This work addresses the challenge that high-dimensional compositional covariates, when aggregated according to a tree structure, become highly susceptible to measurement error, leading to increased estimation bias, instability, and failure in variable selection. To tackle this issue, the authors propose TARCO, a novel method that explicitly models the interaction between tree-based aggregation and measurement error. TARCO integrates bias-corrected estimation, tree-aware semidefinite covariance stabilization, and sparse regularization to effectively mitigate hierarchical contamination. Theoretically, the method establishes finite-sample error bounds and sign consistency guarantees that account for tree heterogeneity. Algorithmically, it combines convex optimization, cross-validated hyperparameter tuning, and consistent covariance estimation. Empirical results on both simulated and microbiome datasets demonstrate that TARCO substantially improves estimation accuracy, enhances variable selection recovery, and increases interpretability at aggregated taxonomic levels.
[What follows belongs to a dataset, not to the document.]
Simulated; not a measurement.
{"formula": "Pd3AgS", "space_group": "Pma2", "property": "Bader charges", "method": {"name": "r²SCAN, with Bader's analysis of the density", "program": "our DFT code", "known_error": "In our tests on over 100 crystals, our DFT code's and VASP's mean charges of an element differed by 0.01 e in the median, and by about 0.3 e at most, in perchlorates, where our DFT code's match a calculation with all the electrons."}, "notes": ["A Bader charge is not an oxidation state: in a salt it's usually smaller, and in an alloy it also counts how the atoms share the space.", "Our own script averages the atoms' charges, and gives any maximum of the density on a bond between two like atoms of a non-metal or metalloid to those atoms.", "Electrons between the atoms, as in an electride, count as an atom's unless the density has a maximum there."], "caution": "The crystal's structure or ground state is in some doubt; see the notes after the results.", "values": {"mean_charges_e": {"Pd": 0.08, "Ag": 0.18, "S": -0.41}, "mean_basin_volumes_Å3": {"Pd": 17.7, "Ag": 19.5, "S": 14.9}}, "structure": {"cell": {"a": 5.723, "b": 6.801, "c": 4.501}, "sites": [["Pd", "2a", 0, 0, 0], ["Pd", "2b", 0, 0.5, 0.1973], ["Pd", "2c", 0.25, 0.2112, 0.5086], ["Ag", "2c", 0.25, 0.7998, 0.5079], ["S", "2c", 0.25, 0.2706, 1.0027]], "relaxed_in": "r²SCAN", "starting_structure": "a calculated one from the Alexandria database"}, "ground_state": {"method": "r²SCAN", "program": "our DFT code", "energy_above_hull_meV_per_atom": 65, "magnetic_order": "none"}, "notes_on_the_results": {"notes": ["The remaining notes are on the crystal's structure and ground state.", "The crystal lies 65 meV per atom above another structure of this formula, one built by analogy with a form of Pd₃AgSe, in space group Pa-3."]}, "run_times": {"this_property": ["Our DFT code, r²SCAN single point with Bader charges (10 atoms, 480 k-points): 92 s on 4 vCPUs (Intel Xeon)."]}}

High-dimensional compositional covariates, often derived from count data, are subject to measurement error and are frequently analyzed after aggregation along a prespecified tree to improve interpretability in applications such as microbiome studies. Existing approaches typically handle either tree-guided compositional regression or errors-in-variables correction, but they do not account for the hierarchical contamination induced by their interaction. We show that tree aggregation turns leaf-level measurement error into level-dependent, correlated contamination across aggregated nodes, which inflates bias, weakens concentration rates for corrected estimating quantities, and leads to unstable variable selection for naive approaches. We propose Tree-Aggregated Regression with Correction for Observation Error (TARCO), which integrates bias-corrected estimating quantities with a tree-aware positive semidefinite stabilization and sparse regularization, with tuning selected by cross-validation based on the corrected objective. The resulting convex program can be solved with scalable algorithms. We establish finite-sample bounds for prediction and estimation errors and prove sign consistency under conditions that explicitly reflect tree heterogeneity. The guarantees persist when the measurement-error covariance is replaced by a consistent estimator. Simulations across multiple tree depths and a microbiome application demonstrate improved estimation accuracy, support recovery, and aggregation-level interpretability compared with methods that ignore the interaction between tree aggregation and measurement error.